Overall, this signature seems to be appropriate in terms of "give me a sink of bytes to write myself to, and let me return an error if one happens". Due to this, this RFC recommends that all formatting traits be marked #[unstable].

Macros

There are a number of prelude macros which interact with the format syntax:

  • format_args
  • format_args_method
  • write
  • writeln
  • print
  • println
  • format
  • fail
  • assert
  • debug_assert

All of these are macro_rules!-defined macros, except for format_args and format_args_method.

Common syntax

All of these macros take some form of prefix, while the trailing suffix is always some instantiation of the formatting syntax. The suffix portion is recommended to be considered #[stable], and the sections below will discuss each macro in detail with respect to its prefix and semantics.

format_args

The fundamental purpose of this macro is to generate a value of type &fmt::Arguments which represents a pending format computation. This structure can then be passed at some point to the methods in std::fmt to actually perform the format.

The prefix of this macro is some "callable thing", be it a top-level function or a closure. It cannot invoke a method because foo.bar is not a "callable thing" to call the bar method on foo.

Ideally, this macro would have no prefix, and would be callable like:

use std::fmt;

let args = format_args!("Hello {}!", "world");
let hello_world = fmt::format(args);

Unfortunately, without an implementation of RFC 31 this is not possible. As a result, this RFC proposes a #[stable] consideration of this macro and its syntax.

format_args_method

The purpose of this macro is to solve the "call this method" case not covered with the format_args macro. This macro was introduced fairly late in the game to solve the problem that &*trait_object was not allowed. This is currently allowed, however (due to DST).
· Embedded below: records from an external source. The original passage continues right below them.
{"compound": "a-P2O3 on top of single-layer tungsten disulfide", "method": "ML-r2SCAN with hybrid band edges", "remark": "a learned potential made the glass; this method failed a lab check", "electron barrier [eV]": 2.62}
{"compound": "a-Ti0.9Sm0.1O1.19N0.51 on top of Si3Ge", "method": "ML-r2SCAN with hybrid band edges", "remark": "a learned potential made the glass; this method failed a lab check; 4f levels left out", "electron barrier [eV]": 0.13}
{"compound": "a-Sn0.5Sm0.5O1.07N0.46 on top of gallium nitride", "method": "ML-r2SCAN with hybrid band edges", "remark": "a learned potential made the glass; this method failed a lab check; 4f levels left out", "electron barrier [eV]": -0.27}
{"compound": "a-CaO on top of SiGe3", "method": "ML-r2SCAN with hybrid band edges", "remark": "a learned potential made the glass; this method failed a lab check", "electron barrier [eV]": 1.70}
{"compound": "a-Si0.8Ge0.2O1.71N0.19 on top of single-layer molybdenum disulfide", "method": "ML-r2SCAN with hybrid band edges", "remark": "a learned potential made the glass; this method failed a lab check", "electron barrier [eV]": 2.39}
{"compound": "amorphous Si0.6Ge0.4O2 on Si", "method": "ML-r2SCAN with hybrid band edges", "remark": "a learned potential made the glass; this method failed a lab check", "electron barrier [eV]": 2.04}
{"compound": "a-Si0.6Al0.4O1.54N0.17 on top of silicon", "method": "ML-r2SCAN with hybrid band edges", "remark": "a learned potential made the glass; this method failed a lab check", "electron barrier [eV]": 2.24}
{"compound": "a-Hf0.9Al0.1Se1.19N0.51 on top of single-layer molybdenum disulfide", "method": "ML-r2SCAN with hybrid band edges", "remark": "a learned potential made the glass; this method failed a lab check", "electron barrier [eV]": 1.36}
{"compound": "a-Si0.7Y0.3O1.85 on top of single-layer molybdenum diselenide", "method": "ML-r2SCAN with hybrid band edges", "remark": "a learned potential made the glass; this method failed a lab check", "electron barrier [eV]": 2.37}
{"compound": "amorphous Ti0.8Hf0.2O2 on Si3Ge", "method": "ML-r2SCAN with hybrid band edges", "remark": "a learned potential made the glass; this method failed a lab check", "electron barrier [eV]": 0.42}
{"compound": "amorphous LuPrO3 on 4H-SiC", "method": "ML-r2SCAN with hybrid band edges", "remark": "a learned potential made the glass; this method failed a lab check; 4f levels left out", "electron barrier [eV]": -0.06}
{"compound": "amorphous Nb1O2.14N0.24 on GaAs", "method": "ML-r2SCAN with hybrid band edges", "remark": "a learned potential made the glass; this method failed a lab check", "electron barrier [eV]": 0.41}
{"compound": "a-Nd2O3 on top of InAlAs2", "method": "ML-r2SCAN with hybrid band edges", "remark": "a learned potential made the glass; this method failed a lab check; 4f levels left out", "electron barrier [eV]": 1.54}
{"compound": "amorphous AlGaO3 on monolayer WSe2", "method": "ML-r2SCAN with hybrid band edges", "remark": "a learned potential made the glass; this method failed a lab check", "electron barrier [eV]": 0.14}
{"compound": "a-Ga0.7Tb0.3O1.29N0.14 on top of gallium nitride", "method": "ML-r2SCAN with hybrid band edges", "remark": "a learned potential made the glass; this method failed a lab check; 4f levels left out", "electron barrier [eV]": 0.70}
{"compound": "a-Fe0.6Si0.4O1.7 on top of gallium nitride", "method": "ML-r2SCAN with hybrid band edges", "remark": "a learned potential made the glass; this method failed a lab check", "electron barrier [eV]": 1.88}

This RFC proposes immediately removing this macro. The primary user of this macro is write!, meaning that the following code, which compiles today, would need to be rewritten:

let mut output = std::io::stdout();
// note the lack of `&mut` in front
write!(output, "hello {}", "world");

The write! macro would be redefined as:

macro_rules! write(
    ($dst:expr, $($arg:tt)*) => ({
        let dst = &mut *$dst;
        format_args!(|args| { dst.write_fmt(args) }, $($arg)*)
    })
)

The purpose here is to borrow $dst outside of the closure to ensure that the closure doesn't borrow too many of its contents. Otherwise, code such as this would be disallowed

write!(&mut my_struct.writer, "{}", my_struct.some_other_field);

write/writeln

These two macros take the prefix of "some pointer to a writer" as an argument, and then format data into the write (returning whatever write_fmt returns). These macros were originally designed to require a &mut T as the first argument, but today, due to the usage of format_args_method, they can take any T which responds to write_fmt.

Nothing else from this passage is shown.